Corporate Realism Thomas Moor
March 1st – April 18th 2021
Request a visit by dropping us a line at
appointment@unanimousconsent.fyi
the scent of a flower
the babbling of the brook
the rustling of the mouse
a pine forest
Landscape.
It certainly is a privilege to access it as an untargeted experience of nature. As a fabric, a material with physical and metaphorical qualities. Taking a stroll in it, contemplating oneself; dissolving in it or reflecting oneself. To feast on its wordlessness.
Landscape.
The farmer may recognize in it the fertility of the soil, the commuter the way to a destination, the real estate mogul the potential for living space, the geostrategist the location of resources.
Thomas Moor spent two years painting logos and labels of mineral water brands from all over the world. He spent two years looking at landscape through the lens of the water advertising industry, brushing it onto canvas and thus humorously revealing an eco-territorial perspective on it.
Would we say Moor was 'painting landscape' during this period? And would we claim that the depiction of landscape through the painting of countless logos and labels was 'realistic'?
In a 1921 essay, a man named Roman Jakobson attempted a definition of 'realism' as "a current of art with the aim of rendering reality as unadulterated as possible by striving for maximum probability." According to his notion, it is not 'the real' that is the reference point of realist art, but those constructs that guide the historical, changing understanding of reality.

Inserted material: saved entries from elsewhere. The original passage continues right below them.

DFT results

| Crystal | Symmetry | Case | Method | Remark | Result |
|---|---|---|---|---|---|
| tetragonal Hf7C2N5 | I4/mmm, no. 139 | Ti replacing Hf (site 3 of 4), 14.3% Ti doping | rMS-RPBEl | - | density of states within about 0.4 eV of the Fermi level 0.259 states/eV per atom |
| TaCo7 | Fm-3m | neutral Co-on-Ta antisite, 32-atom cell | r²SCAN+rVV10 | - | density of states within about 0.4 eV of the Fermi level 0.758 states/eV per atom; spin polarisation near the Fermi level -65.26 %; net spin moment of the cell 44.6 μB; largest spin moment on one atom 2.085 μB |
| La4Ni3O8 | I4/mmm | C substituting for O (site 1 of 3), 1 in 16 | r²SCAN | - | density of states within about 0.4 eV of the Fermi level 0.113 states/eV per atom; spin polarisation near the Fermi level -5.74 %; net spin moment of the cell 5.974 μB; largest spin moment on one atom 0.917 μB |
| Y4AgSeS2 | P2/m | - | LDA | - | density of states within about 0.4 eV of the Fermi level 0.540 states/eV per atom |
| tetragonal Sc7MoN8 | P4/mmm, no. 123 | widely separated impurity pair | LDA | - | density of states within about 0.4 eV of the Fermi level 0.204 states/eV per atom |
| Co2Pt3Ni | P4/mmm | Fe substituting for Co (site 1 of 3), 25% Fe | rMGGAC | doubtful | density of states within about 0.4 eV of the Fermi level 0.965 states/eV per atom; spin polarisation near the Fermi level -52.11 %; net spin moment of the cell 5.926 μB; largest spin moment on one atom 3.339 μB |
| Ni3In | Pm-3m | Ge substituting for In, 12.5% Ge | MS-PBEl | - | density of states within about 0.4 eV of the Fermi level 0.676 states/eV per atom; spin polarisation near the Fermi level -43.70 %; net spin moment of the cell 7.308 μB; largest spin moment on one atom 0.361 μB |
| Mg2Mo3O8 | P63mc | Ag substituting for Mo, 1 in 6 | GGA-PBEsol | doubtful: this method may have relaxed the cell to another structure than the given one | density of states within about 0.4 eV of the Fermi level 0.241 states/eV per atom |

{"compound": "hexagonal SnMn3(0001)", "space_group": "#194", "system": "8.5 Å film", "method": "DFT (PBEsol)", "vacuum work function [eV]": 4.51}
{"compound": "rhombohedral ZrHf3CN3(11-20)", "space_group": "#160", "system": "6.5 Å film", "method": "DFT (PBE)", "vacuum work function [eV]": 3.32}
{"compound": "trigonal NbZr2N3(10-10)", "space_group": "#164", "system": "5.5 Å film", "method": "DFT (PBEsol)", "vacuum work function [eV]": 3.79}
{"compound": "WVS2Se2", "system": "W-site Fe (Fe_W) in a sheet, 25% Fe", "method": "vdW-DF2", "remark": "doubtful", "vacuum work function [eV]": 5.80}
{"compound": "cubic AlCoMnSi(110)", "space_group": "#216", "system": "4.0 Å film", "method": "DFT (PBE)", "remark": "doubtful", "vacuum work function [eV]": 4.76}
{"compound": "GaAu", "system": "thin film exposing the (001) face, about 13 Å thick, with Sn for the outermost Ga", "method": "DFT (PBE)", "remark": "doubtful", "vacuum work function [eV]": 4.27}
{"compound": "Al2Ti", "system": "thin film exposing the (001) face, about 12 Å thick, with Pt for the outermost Al", "method": "DFT (PBEsol)", "vacuum work function [eV]": 4.00}
{"compound": "tetragonal ordered Zr0.5Ti0.5N(110)", "space_group": "#123", "system": "4.4 Å film", "method": "BLYP", "vacuum work function [eV]": 1.66}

First-principles data

Within r2SCAN+U, Cu2MgV2O8 (P21/c, monoclinic) is found to have a magnetic moment of 0.00 μB/atom.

Task: estimate the r2SCAN result for Cu3 Mg2 O6 Sb1 [No. 167].
Answer: C11 193 GPa, C12 57.7 GPa, C13 81.4 GPa, C33 440 GPa, C44 27.0 GPa and C14 -1.1 GPa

Calculations on the mean line of the regular Si atoms inside the amorphous SiO2 in a stack of SiO2 on Si(111) with PBEsol on HSE06 geometries (remark: one small model of the interface; the frozen core made Si's shifts 12% too large in test molecules) yield a standard deviation of the initial-state Si 2p core-level shift across atoms of 0.15 eV.

Calculations on the mean line of the regular Si atoms inside the amorphous Si3N4 in a stack of amorphous Si3N4 with an amorphous Al2O3 overlayer with PBEsol on HSE06 geometries (remark: one small model of the interface; the frozen core made Si's shifts 12% too large in test molecules) yield a standard deviation of the initial-state Si 2p core-level shift across atoms of 0.44 eV.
Simulation summary

Calculations on SnGa$_{2}$Au$_{2}$Mg (#134) with DFT (r2SCAN) yield a formation energy from the elements of -0.3 eV atom⁻¹. Calculations on Co$_{2}$CaB$_{2}$ (#139) with DFT (r2SCAN) yield a formation energy from the elements of -0.3 eV atom⁻¹. Calculations on WReNi2Ir2 (P21/m) with DFT (r2SCAN) yield a formation energy from the elements of -0.2 eV atom⁻¹. Calculations on Ca$_{2}$PoI$_{2}$ (#166) with rev-vdW-DF2 yield a formation energy from the elements of -1.6 eV atom⁻¹.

compound & symmetry & case & functional & result \\
\hline
Zr$_{5}$CoSb$_{3}$ & #193 & (0001) face & DFT-r2SCAN & workfunction 3.34 eV \\
CaGdO$_{2}$ & #166 & - & DFT-r2SCAN & maximum local moment m$_{max}$ 6.95 μ_B; saturation magnetic polarisation J$_{s}$ 0.00 T; abs((N_↑ − N_↓)/(N_↑ + N_↓)) at E$_{F}$ 0.00 %; energy of the lowest non-ferromagnetic order relative to the ferromagnetic state -30 meV per magnetic atom \\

Based on this still relevant definition, Corporate Realism brings to mind how our view is shaped through the lens of the advertising industry. Mineral water brands make use of a stylized image of nature through which they metaphorically charge their product – a product which is usually extracted from landscapes entirely different from those depicted. The activities of such corporations subtly shape both our concept of 'landscape' and the actual landscapes themselves from which they draw their resources.

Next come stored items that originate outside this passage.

Calculated properties

Calculations on tetragonal Fe$_{2}$Pd$_{5}$Ni$_{2}$Si in P4/mmm with LDA yield a mean density of states in a window of roughly ±0.2 eV centred on E$_{F}$ of 1.109 states/eV per atom, a spin polarization around the Fermi energy of -61.79 % and a maximum atom-resolved spin moment of 2.746 μ_B. Calculations on cubic FrKLuAgCl$_{6}$ in F$\bar{4}$3m with TM yield a lowest photon energy hν with α ≥ 10 μm⁻¹ of 4.591 eV, a spectral reflectance at 589 nm of 9.577 %, a real refractive index (589 nm) of 1.896, an extinction coefficient k at 589 nm of 0.000, a real refractive index (193 nm) of 2.222 and an extinction coefficient k at 193 nm of 1.161. With HSE06, we obtain for monoclinic Mg$_{2}$Cd$_{4}$Se$_{2}$S$_{3}$Te in Cm a calculated band-gap energy of 1.82 eV. Calculations on triclinic Mg$_{4}$TiSnO$_{8}$ in P$\bar{1}$ (-0.5% biaxial strain in the (001) plane) with PET-OMat-S (machine-learned potential) yield a strain energy of 0.448 meV/atom and an average in-plane stress (σ$_{xx}$ + σ$_{yy}$)/2 (tensile > 0) of -1.193 GPa. With MACE-MPA-0 (machine-learned potential), we obtain for monoclinic Ta$_{2}$Ni$_{2}$Zn$_{3}$ in C2/m a Hill-averaged shear modulus G$_{H}$ of 60.15 GPa, a Hill-averaged Young's modulus of 157.4 GPa, a Hill-averaged Poisson ratio of 0.308, a longitudinal acoustic velocity (polycrystalline average) of 4.399 km s⁻¹, a shear sound speed (polycrystalline) of 2.316 km s⁻¹ and a Debye temperature Θ$_{D}$ from the average sound velocity of 317.7 K. Calculations on cubic SrMoS$_{3}$ in Pm$\bar{3}$m (at 4.5 GPa) with r²SCAN yield a mean density of states in a window of roughly ±0.2 eV centred on E$_{F}$ of 0.468 states/eV per atom. Calculations on ScB6As7 in R3 (on the lattice of AlB6As7) with HSE06 yield a calculated smallest direct gap of 2.328 eV. Calculations on tetragonal Ni$_{5}$PdIn$_{2}$ in I4/mmm with SevenNet-l3i5 (machine-learned potential) yield a Hill-averaged shear modulus G$_{H}$ of 51.91 GPa, a Hill-averaged Young's modulus of 138.4 GPa, an elastic stiffness coefficient c$_{11}$ of 222.9 GPa, an elastic stiffness coefficient c$_{12}$ of 84.33 GPa, an elastic stiffness coefficient c$_{13}$ of 115.3 GPa and an elastic stiffness coefficient c$_{33}$ of 173.6 GPa.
DFT results

| Crystal | Space group | Functional | DOS at EF [per eV per atom] |
|---|---|---|---|
| Ca₆AlSb₂ | P6̄2m | r2SCAN+rVV10 | 0.34 |
| NiBi3 | Im-3 | r2SCAN+rVV10 | 0.61 |
| MnAmS3 | Pnma | r²SCAN | 0.51 |
| MgCu₆Al₂ | C2/c | r²SCAN | 0.25 |
| TaCrRh₆ | P4/mmm | r²SCAN | 0.74 |
| ScPd₅Ga | P4/mmm | r²SCAN | 0.37 |
| Sr₆MgGa₂ | Immm | r²SCAN | 0.63 |
| HoIn | Pm3̄m | r²SCAN | 0.46 |
| Ca₄MgAu | C2/c | r²SCAN | 0.81 |
| Ni₉Ge₄B₂ | I4̄2m | r²SCAN | 0.37 |
| BaAuZn | C2/m | r²SCAN | 0.58 |
| La₂YNi₂B₂N₃ | I4/mmm | r²SCAN | 0.48 |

DFT results

LDA run on In₄Ir (space group Fmmm) finished: DOS within ~0.4 eV of E_F = 0.578 states/eV per atom
r2SCAN+D3(BJ) run on NbTaS₄ (space group R3m), superlattice with a 1 + 1 repeat finished: DOS within ~0.4 eV of E_F = 0.543 states/eV per atom
r²SCAN run on MnP-type IrSi (space group Pnma) finished: DOS within ~0.4 eV of E_F = 0.422 states/eV per atom
PBEsol run on wurtzite GaSb (space group P63mc) finished: volume = 28.5 Å3/atom
MGGAC run on InAlPSb (space group P-4m2) finished: calculated energy gap = 1.19 eV
vdW-DF-cx run on TiPdAu (space group Cmmm), 1 + 1 superlattice (remark: doubtful: it includes the strain energy of another functional's geometry) finished: E_form = -0.60 eV/atom
PBEsol run on RuNiBaGe₂ (space group I4̄m2) finished: DOS within ~0.4 eV of E_F = 0.409 states/eV per atom
r²SCAN run on SnRh₃ (space group Pm3̄m) finished: E_form = -0.24 eV/atom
Formula & Case & Method & Remark & Log10 of the uptake rate on bare Ge over that on SiO2 (400 °C) \\
\hline
unpassivated Ge(100) with a p(2×2) asymmetric-dimer structure compared to a-SiO2 with 4.1 OH sites per square nanometer & initial uptake of GeH4 with no inhibitor, at 10 Pa precursor & transition-state theory on HSE06-D3(BJ)//r2SCAN+rVV10 (no better than guessing on published processes) & r2SCAN+rVV10 missed its lab check on sticking probabilities; first steps on ideal surfaces, not a film's selectivity; one patch of a glass that a learned potential made; the reference surface relaxed to a lower form; the slab has a lower form; this approach missed its lab check on selectivity; uptake on bare Ge may be too low & 9.5 \\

Calculated properties

orthorhombic Ti3W in Cmmm
functional: HSE06
calculated VBM–CBM gap: 0.00 eV

orthorhombic PtPdScY in Amm2, on the lattice of YScPdCu
functional: rMS-RPBEl
calculated VBM–CBM gap: 0.00 eV

GaAl2P2As in P3m1, at 0.5 GPa
functional: WC
calculated VBM–CBM gap: 1.28 eV

CaNi2Si in R-3m
functional: LDA
calculated VBM–CBM gap: 0.00 eV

Calculated properties

crystal; space group; functional; remark; formation energy referenced to the R-3c phases of In2O3 and Al2O3 [meV atom⁻¹]
AlInO3; R3c; DFT-PBE; doubtful: it includes the strain energy of another functional's geometry; 50.61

So much 'realism' is hard to bear in itself. The question then is whether we can afford an uninformed and romanticized gaze on landscape at all, provided we want to preserve it – in whichever sense of the word.
Moor's activity does not resolve these questions. Instead, he paints his way through them label by label. Too many for it to be the work of a cynic. Rather, one finds in his doing a tireless willingness to grasp the world in its complexity over and over again.